From the above, suppose that $C$ and $D$ are two concentric circles that intersect at a point. The two circles have the same center, $e$, and call the intersection point $p$. Then the distance between $e$ and $p$ is the radius of $C$, but it is also the radius of $D$, so the two circles cannot have different radii.
We could make the situation possible by discarding some of the axioms, but for the most part, these axioms are so fundamental to the notion of geometry that if you discarded one, the result wouldn't be considered geometry any more (not even non-Euclidean geometry). In particular, axioms 2 and 4 above are essentially just the definitions of the words "concentric" and "intersect," and axioms 1, 3 and 6 essentially constitute the definition of a circle with a given center and radius.
If I had to pick an axiom to discard, I would discard axiom number 5: the statement that given two points, there is only one distance between those points. This is the approach taken in Luca Bressan's answer (a plane based on modular arithmetic, where pairs of points with a distance of $0$ also have a distance of $2$ and vice versa) and in Yly's answer (a cylinder, where a pair of points has infinitely many distances, depending on which direction and how many times you wrap around the cylinder as you measure the distance).
Solution 3:
Consider the geometry in which the plane is identified with $(\mathbb Z / 4 \mathbb Z)^2$. Define the circle with center $C(a, b)$ and radius $r$ as the locus of all points $P(x, y)$ such that $(x - a)^2 + (y - b)^2 = r^2$.
Let $C = (0, 0)$ and consider the two circles centered at $C$ with radii $0$ and $2$. Since $2^2 = 0$ in $\mathbb Z / 4 \mathbb Z$, the two equations are clearly equivalent, and they both define the set $\{ (0, 0), (2, 0), (0, 2), (2, 2) \}$. Therefore we can say that there are two concentric circles with different radii that intersect at three different points (other than their center).
Solution 4:
Not with the usual definition of a circle as the set of points at a fixed distance $r$ from a center $C$. If circles are concentric that means they have the same center. If they intersect at one point then they have the same radius.
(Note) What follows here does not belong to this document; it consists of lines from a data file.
bilayer TiGeSe by ML-r2SCAN+rVV10 (remark: this method failed a lab check) => work of separation 0.465 J/m²
bilayer ZnC4H2O4(H2O)2 by ML-r2SCAN+rVV10 (remark: this method failed a lab check) => work of separation 0.621 J/m²
stack of two GeFe$_{2}$Te$_{3}$ monolayers by ML-r2SCAN+rVV10 (remark: this method failed a lab check) => work of separation 0.336 J/m²
bilayer CoAsS3 by ML-r2SCAN+rVV10 (remark: this method failed a lab check) => work of separation 0.347 J/m²
bilayer RhSeBr by ML-r2SCAN+rVV10 (remark: this method failed a lab check) => work of separation 0.278 J/m²
stack of two MoCu$_{2}$S$_{4}$ monolayers by ML-r2SCAN+rVV10 (remark: this method failed a lab check) => work of separation 0.282 J/m²
stack of two BiAsS$_{4}$ monolayers by ML-r2SCAN+rVV10 (remark: this method failed a lab check) => work of separation 0.248 J/m²
stack of two CrBr$_{2}$ monolayers by ML-r2SCAN+rVV10 (remark: this method failed a lab check) => work of separation 0.207 J/m²
stack of two NbAsSe monolayers by ML-r2SCAN+rVV10 (remark: this method failed a lab check) => work of separation 0.430 J/m²
stack of two CdC$_{4}$P$_{2}$H$_{4}$Cl$_{2}$ monolayers by ML-r2SCAN+rVV10 (remark: this method failed a lab check) => work of separation 0.260 J/m²
stack of two AlOBr monolayers by ML-r2SCAN+rVV10 (remark: this method failed a lab check) => work of separation 0.224 J/m²
stack of two W$_{3}$Se$_{4}$ monolayers by ML-r2SCAN+rVV10 (remark: this method failed a lab check) => work of separation 0.367 J/m²
bilayer VPS3 by ML-r2SCAN+rVV10 (remark: this method failed a lab check) => work of separation 0.264 J/m²
bilayer VPd2Te3 by ML-r2SCAN+rVV10 (remark: this method failed a lab check) => work of separation 0.427 J/m²
bilayer V2Se by ML-r2SCAN+rVV10 (remark: this method failed a lab check) => work of separation 0.489 J/m²
two-layer BaGeTe3 slab by ML-r2SCAN+rVV10 (remark: this method failed a lab check) => work of separation 0.312 J/m²
stack of two ScPSe$_{4}$ monolayers by ML-r2SCAN+rVV10 (remark: this method failed a lab check) => work of separation 0.249 J/m²
stack of two TaInTe$_{4}$ monolayers by ML-r2SCAN+rVV10 (remark: this method failed a lab check) => work of separation 0.316 J/m²
bilayer AlSb2S4F by ML-r2SCAN+rVV10 (remark: this method failed a lab check) => work of separation 0.367 J/m²
stack of two Li$_{2}$CrSe$_{4}$ monolayers by ML-r2SCAN+rVV10 (remark: this method failed a lab check) => work of separation 0.302 J/m²
stack of two Zr$_{2}$Te monolayers by ML-r2SCAN+rVV10 (remark: this method failed a lab check) => work of separation 0.481 J/m²
stack of two Pd$_{3}$Pb$_{2}$Te$_{2}$ monolayers by ML-r2SCAN+rVV10 (remark: this method failed a lab check) => work of separation 0.572 J/m²
stack of two NbO$_{2}$Cl monolayers by ML-r2SCAN+rVV10 (remark: this method failed a lab check) => work of separation 0.257 J/m²
stack of two MnP$_{2}$Se$_{7}$ monolayers by ML-r2SCAN+rVV10 (remark: this method failed a lab check) => work of separation 0.256 J/m²
stack of two HgBi$_{2}$S$_{4}$ monolayers by ML-r2SCAN+rVV10 (remark: this method failed a lab check) => work of separation 0.501 J/m²
two-layer PtCl2S slab by ML-r2SCAN+rVV10 (remark: this method failed a lab check) => work of separation 0.251 J/m²
stack of two Y$_{2}$Te$_{2}$Se monolayers by ML-r2SCAN+rVV10 (remark: this method failed a lab check) => work of separation 0.265 J/m²
stack of two CaGa$_{2}$S$_{4}$ monolayers by ML-r2SCAN+rVV10 (remark: this method failed a lab check) => work of separation 0.292 J/m²
stack of two Sr$_{2}$CdO$_{2}$I$_{2}$ monolayers by ML-r2SCAN+rVV10 (remark: this method failed a lab check) => work of separation 0.272 J/m²
bilayer LaAgNb2Se6 by ML-r2SCAN+rVV10 (remark: this method failed a lab check) => work of separation 0.370 J/m²
stack of two TaPtTe$_{4}$ monolayers by ML-r2SCAN+rVV10 (remark: this method failed a lab check) => work of separation 0.368 J/m²
stack of two Ta$_{2}$SiTe$_{4}$ monolayers by ML-r2SCAN+rVV10 (remark: this method failed a lab check) => work of separation 0.338 J/m²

That means they are the same circle.
That argument works in any geometry where distance is defined.
If the circles need not be concentric you can imagine a solution. Think of two towns. Consider "time to travel" as a measure of distance. Suppose the towns separated by a range of hills with several low passes. There can be exactly three isolated points each reachable in $10$ minutes from each town.
Solution 5:
I'll make a guess: Think about streets, a "circle" is a path in which you can go from point $A$ and return to itself and you can define a "center" in some reasonable way. As the structure of the streets can be very messy (in certain streets, you can go in only one direction, in others, you can go both ways, etc), I guess you can construct different "circles" with the same center that intersect at any "points" you want.
I built this, for example:
$\quad\quad\quad\quad$
The directions with arrow are one way routes, the ones without arrows are two way routes. You can define "distance" like this: The number of different streets (edges) it takes to move from $A$ to $B$. Try to think what are the "circles" with "radius" $2$ and $3$ here. Notice that this is probably a very weird "distance" that may not enjoy all properties of the habitual euclidean space.